The Beetaloo Basin is the NT’s major fracking gas reserve, and its prime mover at present is Empire Energy (ASX: EEG). Empire’s Carpentaria-1 site, just 30km from a Gundanji Country waterhole and sacred site, has already drilled to a depth of more than two kilometres since setting up operations in September.
The Northern Territory has become fracking’s latest frontier, ever since Northern Territory Labor ended a moratorium on fracking in the territory in 2018. The Beetaloo Basin is one of the world’s major shale gas reserves. Empire Energy claims Beetaloo has the potential to “rival the prolific US Marcellus Shale” reserve, which produces about 25 billion cubic feet of gas daily.
Earlier this month, the Federal Minister for Resources and Water, Keith Pitt, announced a further $50m subsidy for NT gas. According to The Australia Institute, the development hoped for by the federal government would be equivalent to an 18 percent increase in Australia’s carbon emissions.
The gas rush is now being further spurred on by the Federal LNP government. Energy Minister Angus Taylor visited Empire Energy’s site in October to announce a $28m subsidy for development of Beetaloo Basin gas. This policy makes the name of the department, the “Federal Ministry for Energy and Emissions Reduction” feel very Orwellian indeed.

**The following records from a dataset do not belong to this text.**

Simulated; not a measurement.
{"formula": "Zn2PdO4", "space_group": "Imma", "property": "Seebeck coefficient against doping and temperature", "of": {"carriers": "electrons"}, "method": {"name": "Boltzmann equation at a constant relaxation time, on r²SCAN's bands with spin–orbit coupling", "program": "The DFT code and BoltzTraP2 26.3.1", "known_error": "In our tests on 18 doped crystals with gaps under 1 eV in r²SCAN, it missed 76 measured coefficients by 24 μV/K in the median, and nine in ten by under 100."}, "notes": ["BoltzTraP2 interpolated the bands from 221 k-points that symmetry leaves distinct, and misses further points near the edges by about 2 meV.", "The undoped values hang on the gap, and the coefficient above all on the assumption that electrons and holes have the same relaxation time.", "Each mass is that of one parabolic band with as many electrons and the same conductivity or Seebeck coefficient. Those are of the electrons alone, and count the undoped crystal's own among them.", "The values without an axis are for grains of all orientations side by side.", "While one sign of carrier conducts, the coefficient depends on how the relaxation time changes with energy, and not on its length. The second set of values has scattering in proportion to the density of states, which in doped crystals missed measurements by more, nearly always falling short, and sometimes had the wrong sign.", "Doping only moves the Fermi level in the static crystal's bands, which is crude at 10²¹ per cm³. Phonon drag and polarons are left out, and whether the crystal can be so doped or so heated isn't calculated.", "The remaining notes are on the crystal's structure and ground state.", "The gap of an oxide of Zn, Cd, In or tetravalent Sn in r²SCAN is often half the real one."], "caution": "Some of these results are doubtful; see the notes after them.", "values": {"net_doping_per_cm3": [1e+18, 1e+19, 1e+20, 1e+21], "seebeck_coefficient_microvolt_per_K": {"300 K": [-416, -252, -148, -69], "600 K": [-186, -280, -255, -123], "900 K": [-133, -155, -254, -160]}, "seebeck_coefficient_with_scattering_by_density_of_states_microvolt_per_K": {"300 K": [-333, -151, -7, -20], "600 K": [-210, -208, -97, -34], "900 K": [-129, -135, -138, -57]}, "seebeck_coefficient_by_axis_microvolt_per_K": {"a": {"300 K": [-406, -255, -152, -78], "600 K": [-70, -214, -266, -137], "900 K": [-38, -65, -228, -173]}, "b": {"300 K": [-435, -266, -161, -72], "600 K": [-323, -358, -269, -126], "900 K": [-270, -280, -297, -163]}, "c": {"300 K": [-412, -239, -132, -51], "600 K": [-244, -296, -228, -95], "900 K": [-181, -195, -243, -132]}}, "conductivity_over_relaxation_time_1e18_per_ohm_m_s": {"300 K": [0.059, 0.55, 4.6, 32], "600 K": [0.53, 0.7, 3.8, 29], "900 K": [2.3, 2.4, 4.0, 26]}, "conductivity_over_relaxation_time_by_axis_1e18_per_ohm_m_s": {"a": {"300 K": [0.064, 0.59, 5.0, 37], "600 K": [0.72, 0.87, 4.3, 36], "900 K": [3.5, 3.5, 5.1, 34]}, "b": {"300 K": [0.048, 0.46, 4.2, 33], "600 K": [0.42, 0.61, 3.6, 30], "900 K": [1.9, 2.0, 3.8, 27]}, "c": {"300 K": [0.066, 0.61, 4.6, 25], "600 K": [0.44, 0.63, 3.4, 21], "900 K": [1.7, 1.8, 3.1, 18]}}, "undoped_seebeck_coefficient_microvolt_per_K": {"300 K": -261, "600 K": -170, "900 K": -131}, "undoped_seebeck_coefficient_with_scattering_by_density_of_states_microvolt_per_K": {"300 K": -429, "600 K": -208, "900 K": -129}, "undoped_seebeck_coefficient_by_axis_microvolt_per_K": {"a": {"300 K": -97, "600 K": -50, "900 K": -34}, "b": {"300 K": -393, "600 K": -315, "900 K": -269}, "c": {"300 K": -377, "600 K": -234, "900 K": -179}}, "undoped_conductivity_over_relaxation_time_1e18_per_ohm_m_s": {"300 K": 0.014, "600 K": 0.52, "900 K": 2.3}, "undoped_conductivity_over_relaxation_time_by_axis_1e18_per_ohm_m_s": {"a": {"300 K": 0.019, "600 K": 0.71, "900 K": 3.5}, "b": {"300 K": 0.01, "600 K": 0.4, "900 K": 1.8}, "c": {"300 K": 0.014, "600 K": 0.43, "900 K": 1.7}}, "undoped_carriers_of_each_sign_per_cm3": {"300 K": 1.9e+17, "600 K": 9e+18, "900 K": 5e+19}, "fermi_level_above_the_conduction_band_bottom_eV": {"300 K": [-0.06, 0.01, 0.1, 0.24], "600 K": [-0.09, -0.06, 0.04, 0.22], "900 K": [-0.09, -0.08, -0.02, 0.18]}, "conductivity_mass_in_electron_masses": {"300 K": [0.5, 0.51, 0.61, 0.89], "600 K": [0.7, 0.7, 0.75, 0.97], "900 K": [0.9, 0.9, 0.92, 1.1]}, "seebeck_mass_in_electron_masses": {"300 K": [0.63, 0.69, 1.3, 2.4], "600 K": [1.4, 1.5, 1.7, 2.3], "900 K": [1.9, 1.9, 2.0, 2.3]}, "highest_power_factor_over_relaxation_time_1e10_W_per_m_K2_s": {"300 K": 15, "600 K": 44, "900 K": 67}, "doping_at_that_power_factor_per_cm3": {"300 K": 7e+20, "600 K": 9e+20, "900 K": 1e+21}, "seebeck_coefficient_at_that_power_factor_microvolt_per_K": {"300 K": -82, "600 K": -127, "900 K": -160}, "with_a_coefficient_of_at_least_100_microvolt_per_K": {"highest_power_factor_over_relaxation_time_1e10_W_per_m_K2_s": {"300 K": 15}, "doping_at_that_power_factor_per_cm3": {"300 K": 4e+20}, "seebeck_coefficient_at_that_power_factor_microvolt_per_K": {"300 K": -100}}, "gap_of_these_bands_eV": 0.25}, "structure": {"cell": {"a": 5.881, "b": 6.044, "c": 8.653}, "sites": [["Zn", "4c", 0.25, 0.25, 0.25], ["Zn", "4e", 0, 0.25, 0.6475], ["Pd", "4a", 0, 0, 0], ["O", "8h", 0, 0.0176, 0.2315], ["O", "8i", 0.2284, 0.25, -0.0008]], "relaxed_in": "r²SCAN", "starting_structure": "a guess, made by putting other elements into another crystal's structure, and relaxing or resizing it with learned potentials"}, "ground_state": {"method": "r²SCAN", "program": "dft", "energy_above_hull_meV_per_atom": 19, "magnetic_order": "none"}, "notes_on_the_results": {"notes": ["The undoped crystal's own electrons and holes change the coefficient by 10 μV/K or more up to 10¹⁸ per cm³ at 300 K, up to 10¹⁹ at 600 K and up to 10²⁰ at 900 K, and the second set's often at heavier doping and lower temperature too. Those values hang on the gap, and on giving electrons and holes the same relaxation time. r²SCAN usually makes a gap too narrow. HSE06 gives these bands a gap of 1.53 eV.", "The bands have a gap of 0.25 eV, against a gap of 0.24 eV without spin–orbit coupling.", "Within 0.3 eV of their bottom, the conduction bands have minima at the zone-boundary point k = (0, 0, 1) (one valley) and at a point near k = (0.5, 0.42, 0.01) (4 valleys, 0.10 eV higher). Here k is in the reciprocal axes of the conventional cell. Valleys with a barrier of under 15 meV between them count as one.", "The highest power factor is sought among the dopings of 10¹⁷ to 10²¹ per cm³ that give the coefficient the carriers' own sign, and leave the Fermi level within 0.5 eV of the gap. At 900 K it is still rising at one of those limits. At 300 K its coefficient is under 100 μV/K in size, so the carriers' own conduction of heat would leave a poor thermoelectric.", "The remaining notes are on the crystal's structure and ground state.", "The crystal lies 19 meV per atom above another structure of this formula, one from Alexandria in space group P4_122."]}, "run_times": {"this_property": ["r²SCAN+SOC single point with band energies, 3 runs (14 atoms, 5×5×5 k-mesh): from 17 s (bands at 54 k-points) to 33 s (bands at 168 k-points) on 16 vCPUs (AMD EPYC), summing to 70 s.", "BoltzTraP2, band interpolation and Boltzmann transport (14 atoms, 8 bands, 221 irreducible k-points): 6 s on 4 vCPUs (AMD EPYC).", "BoltzTraP2, band interpolation and search for valleys (14 atoms, 8 bands, 221 irreducible k-points): 3 s on 4 vCPUs (AMD EPYC).", "Together these used 19 vCPU-minutes."]}}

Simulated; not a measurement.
{"formula": "Zn2Ta2O7", "space_group": "C2/c", "property": "large polarons", "method": {"name": "r²SCAN, by Fröhlich's model and Feynman's solution of it, from the band masses, the Born charges and the vibrations at Γ", "program": "dft", "known_error": "In our tests on six simple semiconductors and halides, the electrons' coupling lay within 20% of the value that follows from measurements in five (listed by Devreese, arXiv:cond-mat/0004497) and was half of it in CuCl (whose measured phonon we took from memory), and holes, edges of d or f bands and compounds of Pb, Bi or Po weren't tested."}, "notes": ["Spin–orbit coupling is left out. Where an edge is made of the levels of Ta, other than s levels, it can change that carrier's mass severalfold, and the other values change with the mass.", "Masses are in electron masses, at the polar phonons' energy from each band edge, and α is the Fröhlich coupling. The model leaves out short-range forces, which can trap a carrier whatever its α.", "Here k is in the reciprocal vectors of the cell that is given.", "The remaining notes are on the crystal's structure and ground state.", "In a wide-gap oxide of Ti, V, Nb, Ta, Mo or W, the gap in r²SCAN is typically 0 to 15% below the measured edge of absorption, by our tests."], "caution": "Some of these results are doubtful; see the notes after them.", "structure": {"cell": {"a": 6.713, "b": 8.558, "c": 11.084, "beta": 111.13}, "sites": [["Zn", "8f", 0.203, 0.0646, 0.4962], ["Ta", "8f", 0.3002, 0.2179, 0.804], ["O", "4e", 0, 0.7502, 0.25], ["O", "8f", 0.1121, 0.1172, 0.0777], ["O", "8f", 0.1547, 0.2945, 0.3586], ["O", "8f", 0.186, 0.4738, 0.1236]], "relaxed_in": "r²SCAN", "starting_structure": "a guess, made by putting other elements into another crystal's structure, and relaxing or resizing it with learned potentials"}, "values": {"electron_frohlich_coupling": null, "electron_polaron_binding_meV": null, "electron_polaron_mass_m_e": null, "hole_frohlich_coupling": null, "hole_polaron_binding_meV": null, "hole_polaron_mass_m_e": null, "mean_longitudinal_polar_phonon_meV": null}, "ground_state": {"method": "r²SCAN", "program": "dft", "energy_above_hull_meV_per_atom": 77, "magnetic_order": "none"}, "notes_on_the_results": {"notes": ["A polar vibration is so soft that the coupling depends on small errors in the forces. The lowest polar one lies at 8i cm⁻¹, and its kinetic energy is 47% Ta, 35% O and 18% Zn. Adding (2.5 meV)² to the square of each vibration's energy changes the coupling by more than our limit of 8%.", "ε∞ is 3.79 and ε₀ is too large to be sure of, and 1/ε∞ − 1/ε₀, as a mean over directions, is 0.258. The longitudinal polar modes that screen most lie between 1 and 112 meV. One mean stands for them only roughly. Of all this, only ε∞ counts as a value.", "Electrons, at the zone-boundary point k = (0, 1, 0): the conductivity mass is 1.8, and α uses ⟨√m⟩² = 2.0. Summed over the polar modes, α is 14.02, and with a mean phonon of 19 meV the length √(ħ/2mω) is 10.1 Å. The polaron is bound by 443 meV, and its mass is 1900. With the band's anisotropy, the coupling is taken to add to the polaron's mass as α = 15.98 would in a round band. By direction and band, the masses run from about 1.1 to 5.1 or more, so one mass stands for them only roughly. The polaron's binding and mass are unsure, since so strongly coupled a carrier may well trap itself and hop, which a large polaron's model doesn't describe. None of these numbers for the electrons counts as a value, since they rest on that soft vibration.", "Holes, at a point near k = (0.12, 0, −0.42): the conductivity mass is 2.5, and α uses ⟨√m⟩² = 2.4. Summed over the polar modes, α is 15.35, and with a mean phonon of 19 meV the length √(ħ/2mω) is 9.0 Å. The polaron is bound by 531 meV, and its mass is 3000. The polaron's binding and mass are unsure, since so strongly coupled a carrier may well trap itself and hop, which a large polaron's model doesn't describe. Another valley at the zone-boundary point k = (0, 1, 0), 0.12 eV further from the gap, is left out. None of these numbers for the holes counts as a value, since they rest on that soft vibration.", "The lowest vibration at Γ, at 8i cm⁻¹, is too near zero to tell whether the crystal would distort.", "The remaining notes are on the crystal's structure and ground state.", "The crystal's relaxation moved far from the starting structure.", "Learned potentials relaxed some other structures of this formula and put them higher, and DFT didn't calculate them, so one may still be lower."]}, "run_times": {"this_property": ["r²SCAN DFPT Γ-point phonons, permittivity and Born charges with their ground state (22 atoms, 32 k-points, further k-points of its own for the field's response): 46 s on 16 vCPUs (AMD EPYC).", "r²SCAN single point with band energies, 2 runs (22 atoms, 32 k-points): 14 s (bands at 98 k-points) and 15 s (bands at 189 k-points) on 16 vCPUs (AMD EPYC).", "r²SCAN single point with band energies, 3 runs (22 atoms, 32 k-points): from 11 s (bands at 8 k-points) to 14 s (bands at 20 k-points) on 4 vCPUs (AMD EPYC), summing to 39 s.", "Together these used 23 vCPU-minutes."]}}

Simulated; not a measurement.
{"formula": "Ca3UZr2N6", "space_group": "C2/m", "property": "relaxed structure and formation energy", "method": {"name": "r²SCAN", "program": "dft", "known_error": "On compounds of Pa to Cm in our tests, with or without rVV10, it missed over 50 measured formation enthalpies by 0.07 to 0.08 eV per atom and 147 volumes by 2.2% on average. Its competing phases and elements may have used any of our builds. Put on one zero, their energies agreed within 0.13 meV per atom in nine of ten, but about one magnetic run in fifty ended in another state."}, "notes": ["A learned potential took the relaxation's first steps, and DFT finished it. No distortion of lower symmetry was looked for, except any that an order of spins or orbitals brings, so the crystal may be unstable against one.", "The values with spin–orbit coupling rest on a further run, with no atom moved and the spins started along c. All the others leave it out. With Pa to Cm we haven't tested the coupling's effect on the formation energy against measurement, and it can differ much between functionals and between programs.", "The hull is built from a list of measured and predicted phases of these elements, in the same method. Most of those were relaxed by a learned potential and then loosely by DFT, which in a few left the potential's cell as it was.", "In our tests the cohesive energies of 22 transition metals missed by 0.4 eV per atom on average, and a compound carries its elements' errors in proportion.", "In our tests the cohesive energies of Th to Cm missed by up to 1 eV per atom.", "The states at the Fermi level are averaged over about 0.1 eV.", "A label such as Ca1 counts that element's sites, in the structure's order.", "Our list of phases has no other structure of this formula, so none was compared.", "A partly filled 5f shell has several states in r²SCAN, and a calculation can end in one that is up to 0.1 eV per atom above the lowest, with another gap and another ranking of the magnetic orders. In our tests, r²SCAN's volumes for metals with moments on uranium ran from 4% too small to 7% too large. In our tests against measurement, r²SCAN bound U₂N₃ too strongly, by 0.12 to 0.15 eV per atom, though it had UN's formation energy right.", "The moments on uranium are the spins alone, without the orbital moment, which opposes the spin and is usually as large or larger. The real moments on uranium, and their order, may be quite different, and in many such metals they vanish.", "Uranium has no stable isotope, so this crystal is radioactive.", "DFT can miss strong correlation in the 5f bands of uranium, so the real states at the Fermi level may be quite different.", "r²SCAN can give a metal moments that are too large, or that the real one lacks, and can choose the wrong order."], "caution": "Some of these results are doubtful; see the notes after them.", "structure": {"cell": {"a": 5.829, "b": 10.093, "c": 5.937, "beta": 109.1}, "sites": [["Ca", "2a", 0, 0, 0], ["Ca", "4g", 0, 0.3312, 0], ["U", "2d", 0, 0.5, 0.5], ["Zr", "4h", 0, 0.1664, 0.5], ["N", "4i", 0.239, 0, 0.7134], ["N", "8j", 0.2374, 0.3338, 0.7146]], "relaxed_in": "r²SCAN", "before_relaxation": {"source": "a calculated one from the Alexandria database", "space_group": "C2/m", "cell": {"a": 5.842, "b": 10.119, "c": 5.97, "beta": 109.01}, "sites": [["Ca", "2a", 0, 0, 0], ["Ca", "4g", 0, 0.3312, 0], ["U", "2d", 0, 0.5, 0.5], ["Zr", "4h", 0, 0.1664, 0.5], ["N", "4i", 0.2445, 0, 0.7132], ["N", "8j", 0.2352, 0.3365, 0.7153]]}}, "values": {"formation_energy_eV_per_atom": -1.711, "energy_above_hull_meV_per_atom": 0, "cohesive_energy_eV_per_atom": 6.03, "band_gap_eV": 0.0, "states_at_fermi_level_per_eV_per_atom": 0.26, "unenhanced_sommerfeld_coefficient_mJ_per_K2_per_mol_of_atoms": 0.61, "density_g_per_cm3": 6.29, "volume_Å3_per_atom": 13.75, "magnetic_order": "ferromagnetic", "kind_of_order_is_decided_in_this_method": false, "net_moment_μB_per_formula_unit": 1.01, "formation_energy_with_spin_orbit_eV_per_atom": -1.724, "band_gap_with_spin_orbit_eV": 0.0, "states_at_fermi_level_with_spin_orbit_per_eV_per_atom": 0.27, "dimensions_of_bonding": 3, "is_polar": false, "nearest_neighbours_Å": {"U–N": 2.28, "Zr–N": 2.28, "Ca–N": 2.51}, "neighbours": {"Ca1": "6 N (4 at 2.52 and 2 at 2.53 Å) [CaN₆ octahedron, angles 84 to 96°]", "Ca2": "6 N (4 at 2.51 and 2 at 2.53 Å) [CaN₆ octahedron, angles 83 to 97°]", "U": "6 N at 2.28 Å and 6 Zr (4 at 3.36 and 2 at 3.37 Å) [UN₆ octahedron, angles 85 to 95°]", "Zr": "6 N (2 at 2.28 and 4 at 2.29 Å), 3 Zr (1 at 3.36 and 2 at 3.37 Å) and 3 U (2 at 3.36 and 1 at 3.37 Å) [ZrN₆ octahedron, angles 85 to 95°]", "N1": "1 U at 2.28 Å, 2 Zr at 2.28 Å and 3 Ca at 2.53 Å", "N2": "1 U at 2.28 Å, 2 Zr at 2.29 Å and 3 Ca (2 at 2.51 and 1 at 2.52 Å)"}, "shortest_distances_of_other_pairs_Å": {"Ca–Ca": 3.34, "Ca–Zr": 3.4, "Ca–U": 3.41}, "lowest_mixture_of_other_formulas": [{"formula": "Ca2UN3", "space_group": "Fddd", "share_of_atoms": 0.5, "formation_energy_eV_per_atom": -1.584, "structure_is_by_analogy": true}, {"formula": "CaZr2N3", "space_group": "P-3m1", "share_of_atoms": 0.5, "formation_energy_eV_per_atom": -1.836, "structure_is_from": "our own calculations"}], "energy_above_that_mixture_meV_per_atom": 0}, "notes_on_the_results": {"notes": ["Through its 6 N, each Ca shares edges with 6 Ca, 2 U and 4 Zr, and corners with 2 U and 4 Zr. Through its 6 N, U shares edges with 6 Ca and 6 Zr, and corners with 6 Ca. Through its 6 N, Zr shares edges with 6 Ca, 3 U and 3 Zr, and corners with 6 Ca.", "The formation energy is relative to fcc Ca, α-U, ω-Zr (lower in r²SCAN than its usual form) and N₂ molecules.", "The magnetic order is undecided, since the lowest states are too close to rank with confidence."]}, "run_times": {"relaxation_and_ground_state": ["The learned potential PET-OMat, first guess at the structure, which DFT may not use (12 atoms): 15 s on 4 vCPUs (Intel Xeon).", "r²SCAN single point, 2 runs (12 atoms): 11 s (63 k-points, spin-polarised) and 19 s (6×6×6 k-mesh, light settings) on 4 vCPUs (AMD EPYC).", "r²SCAN single point, 11 runs (spin-polarised): from 10 s (12 atoms, 6×6×6 k-mesh, light settings) to 80 s (24 atoms, 360 k-points) on 16 vCPUs (AMD EPYC), summing to 4.8 min.", "r²SCAN relaxation (12 atoms, 252 k-points, spin-polarised, 7 steps): 1.9 min on 16 vCPUs (AMD EPYC).", "r²SCAN single point with band energies (12 atoms, 720 k-points, bands at 402 k-points, spin-polarised): 56 s on 16 vCPUs (AMD EPYC).", "r²SCAN single point with density of states (12 atoms, 5×5×5 k-mesh, 10×10×10 k-mesh for the density of states, spin-polarised): 22 s on 16 vCPUs (AMD EPYC).", "r²SCAN+SOC single point with density of states (12 atoms, 5×5×5 k-mesh, 10×10×10 k-mesh for the density of states): 78 s on 16 vCPUs (AMD EPYC).", "Together these used 2.5 vCPU-hours."]}}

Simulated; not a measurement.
{"formula": "LuGaO3", "space_group": "Pnma", "property": "lattice thermal conductivity", "of": {"temperature_K": 300}, "method": {"name": "the phonons' Boltzmann equation with three-phonon, four-phonon and isotope scattering, and wave-like tunnelling between branches, on forces from r²SCAN", "program": "The DFT code, phono3py 4.13 and FourPhonon 1.3, with our own scripts for the force constants", "known_error": "In our test of r²SCAN near 300 K on 44 crystals that are bonded in three dimensions, it lay typically 13% above single crystals' measured values and 50% above polycrystals', and one in ten was off by a factor of 2."}, "notes": ["The crystal is taken as perfectly ordered, and any mixing of its elements on one kind of site, as in a solid solution, would usually lower the conductivity, and greatly if their masses differ widely.", "The conductivity is a mean over directions, for the perfect lattice as it is at 0 K, whether or not that survives to this temperature.", "The force constants were fitted to the forces in 70 randomly displaced supercells, with Born charges found by perturbation theory with r²SCAN.", "The strongest bonds set the cubic forces' share, which says little of a loosely held atom.", "The carriers' medians are weighted by the heat that each mode carries, and that of the free path needn't be the product of the other two. These medians follow whichever modes still carry the heat, so more scattering can raise them.", "Branches are counted from the lowest at each wavevector.", "The phonons' mesh has 315 wavevectors, and a listed mode's share of the heat is that of all its equivalent wavevectors together. The modes nearest Γ also stand for the longer waves that the mesh misses, so their shares, and those of the lowest frequencies, depend on the mesh.", "Tunnelling between branches is in the conductivity, and is left out of the shares of the heat and of the medians.", "An element's sites are numbered in the order in which the structure lists them.", "Wavevectors q are in the reciprocal axes of the conventional cell.", "The remaining notes are on the crystal's structure and ground state.", "Another structure of this formula, one from the Materials Project in space group P6_3cm, lies 22 meV per atom below the crystal.", "The gap in r²SCAN is typically 20 to 30% too narrow, by our tests."], "values": {"conductivity_W_per_m_K": 6.3, "conductivity_by_axis_W_per_m_K": {"a": 6.1, "b": 6.0, "c": 6.7}, "isotopically_pure_conductivity_W_per_m_K": 6.3, "conductivity_in_100_nm_grains_W_per_m_K": 4.1, "conductivity_by_axis_within_one_100_nm_grain_W_per_m_K": {"a": 4.0, "b": 4.2, "c": 4.2}, "frequency_below_which_heat_is_carried_in_100_nm_grains_cm-1": {"50%": 79, "90%": 311}, "percent_of_heat_by_the_lowest_three_branches_in_100_nm_grains": 53, "lattice_thermal_diffusivity_mm2_per_s": 2.1, "isochoric_heat_capacity_MJ_per_m3_K": 3.04, "heat_carriers": {"median_free_path_nm": 47, "median_speed_km_per_s": 2.8, "median_lifetime_ps": 16, "percent_of_heat_capacity_that_carries_half_the_heat": 0.49}, "frequency_below_which_heat_is_carried_cm-1": {"50%": 61, "90%": 235}, "percent_of_heat_by_frequency_cm-1": {"0 to 50": 36, "50 to 100": 37, "100 to 150": 7, "150 to 200": 5, "200 to 250": 6, "250 to 300": 2, "300 to 350": 1, "350 to 400": 1, "over 400": 4}, "percent_of_heat_by_branch": {"1": 20, "2": 22, "3": 28, "4": 3, "5": 1, "6": 1, "7 to 60": 26}, "modes_that_carry_the_most_heat": [{"branch": 3, "at": "q = (0, 0, 1/9)", "equivalent_wavevectors": 2, "frequency_cm-1": 43, "speed_km_per_s": 5.8, "lifetime_ps": 69, "percent_of_heat": 7.5}, {"branch": 3, "at": "q = (1/7, 0, 0)", "equivalent_wavevectors": 2, "frequency_cm-1": 53, "speed_km_per_s": 5.8, "lifetime_ps": 37, "percent_of_heat": 5.1}, {"branch": 3, "at": "q = (0, 1/5, 1/9)", "equivalent_wavevectors": 4, "frequency_cm-1": 64, "speed_km_per_s": 5.0, "lifetime_ps": 21, "percent_of_heat": 3.6}, {"branch": 3, "at": "q = (1/7, 1/5, 0)", "equivalent_wavevectors": 4, "frequency_cm-1": 75, "speed_km_per_s": 5.3, "lifetime_ps": 17, "percent_of_heat": 3.4}, {"branch": 1, "at": "q = (1/7, 0, 1/9)", "equivalent_wavevectors": 4, "frequency_cm-1": 36, "speed_km_per_s": 3.0, "lifetime_ps": 51, "percent_of_heat": 3.1}, {"branch": 3, "at": "q = (0, 1/5, 0)", "equivalent_wavevectors": 2, "frequency_cm-1": 48, "speed_km_per_s": 5.0, "lifetime_ps": 26, "percent_of_heat": 2.8}, {"branch": 2, "at": "q = (1/7, 1/5, 1/9)", "equivalent_wavevectors": 8, "frequency_cm-1": 46, "speed_km_per_s": 2.9, "lifetime_ps": 26, "percent_of_heat": 2.8}, {"branch": 3, "at": "q = (1/7, 0, 1/9)", "equivalent_wavevectors": 4, "frequency_cm-1": 66, "speed_km_per_s": 5.4, "lifetime_ps": 14, "percent_of_heat": 2.7}], "heat_capacity_weighted_anharmonic_linewidth_percent_of_frequency": 2.3, "cubic_forces_at_classical_thermal_displacements_percent_of_harmonic": 14, "four_phonon_percent_of_heat_carrying_phonons_scattering": 9, "tunnelling_percent_of_conductivity": 8}, "structure": {"cell": {"a": 5.498, "b": 7.494, "c": 5.176}, "sites": [["Lu", "4c", 0.0712, 0.25, 0.4793], ["Ga", "4a", 0, 0, 0], ["O", "4c", 0.4581, 0.25, 0.6173], ["O", "8d", 0.1938, 0.5594, 0.6911]], "relaxed_in": "r²SCAN", "starting_structure": "a calculated one from the Open Quantum Materials Database"}, "ground_state": {"method": "r²SCAN", "program": "dft", "energy_above_hull_meV_per_atom": 35, "magnetic_order": "none"}, "notes_on_the_results": {"notes": ["The conductivity would be 10% higher without four-phonon scattering, and unchanged in the relaxation-time approximation.", "Our own correction for the longest sound waves, which phono3py's mesh samples poorly, gives 17% of the conductivity.", "The grains' walls are taken to scatter every phonon. The conductivity in grains includes 0.51 W/(m K) of tunnelling, which was calculated again with the walls' scattering added to the modes' widths. The values by axis within one grain include tunnelling.", "Tunnelling isn't calculated again for the mean values without four-phonon scattering and with one isotope of each element, but is held at 0.51 W/(m K).", "By the fitted force constants, the lowest optical mode at Γ is 79 cm⁻¹, moving the atoms mostly along b, with 80% of its kinetic energy on Lu and 11% on O (11% on O2); and the lowest mode of the waves that double the cell, at q = (0, 1/2, 0), is 67 cm⁻¹, moving the atoms mostly along c, with 69% of its kinetic energy on Lu, 18% on Ga and 13% on O. A mode can be low because its atoms are heavy, so these shares needn't show which atom is held most loosely.", "A separate calculation of its harmonic spectrum, by frozen waves, found no imaginary mode at its own wavevectors."]}, "run_times": {"this_property": ["Drawing of randomly displaced supercells: 2 s on 4 vCPUs (AMD EPYC).", "r²SCAN single point, 70 runs: from 8 s (60 atoms, 2×2×2 k-mesh) to 23 s (100 atoms, 2×2×2 k-mesh) on 16 vCPUs (AMD EPYC), summing to 17 min.", "r²SCAN single point, 4 runs (60 atoms, 6 k-points): 20 to 23 s each on 4 vCPUs (AMD EPYC), summing to 87 s.", "r²SCAN DFPT permittivity and Born charges with their ground state (20 atoms, 54 k-points, further k-points of its own for the field's response): 21 s on 16 vCPUs (AMD EPYC).", "phono3py and FourPhonon, phonon Boltzmann transport with three-phonon scattering and randomly sampled four-phonon processes, after a fit of force constants to given forces (20 atoms, 315 three-phonon q-points): 4.2 min on 16 vCPUs (AMD EPYC).", "Together these used 5.8 vCPU-hours."]}}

While this is certainly not intended as financial advice, it is fair to say that it is an open question whether development on the scale envisaged by the company should be allowed to occur. Some major mainstream financial institutions are looking to divest from fossil fuels in line with Paris Climate Agreement targets, and the low price of oil will not make the risk-reward calculation favourable for gas production.
With traditional owners of the EEG Carpentaria concession site becoming more active, investors may also be wary of similar legal challenges taking place on the Beetaloo Basin. If nothing else it is fair to say that the battle continues between those who would prioritise gas extraction, and those who would prioritise the protection underground aquifers on this dry continent.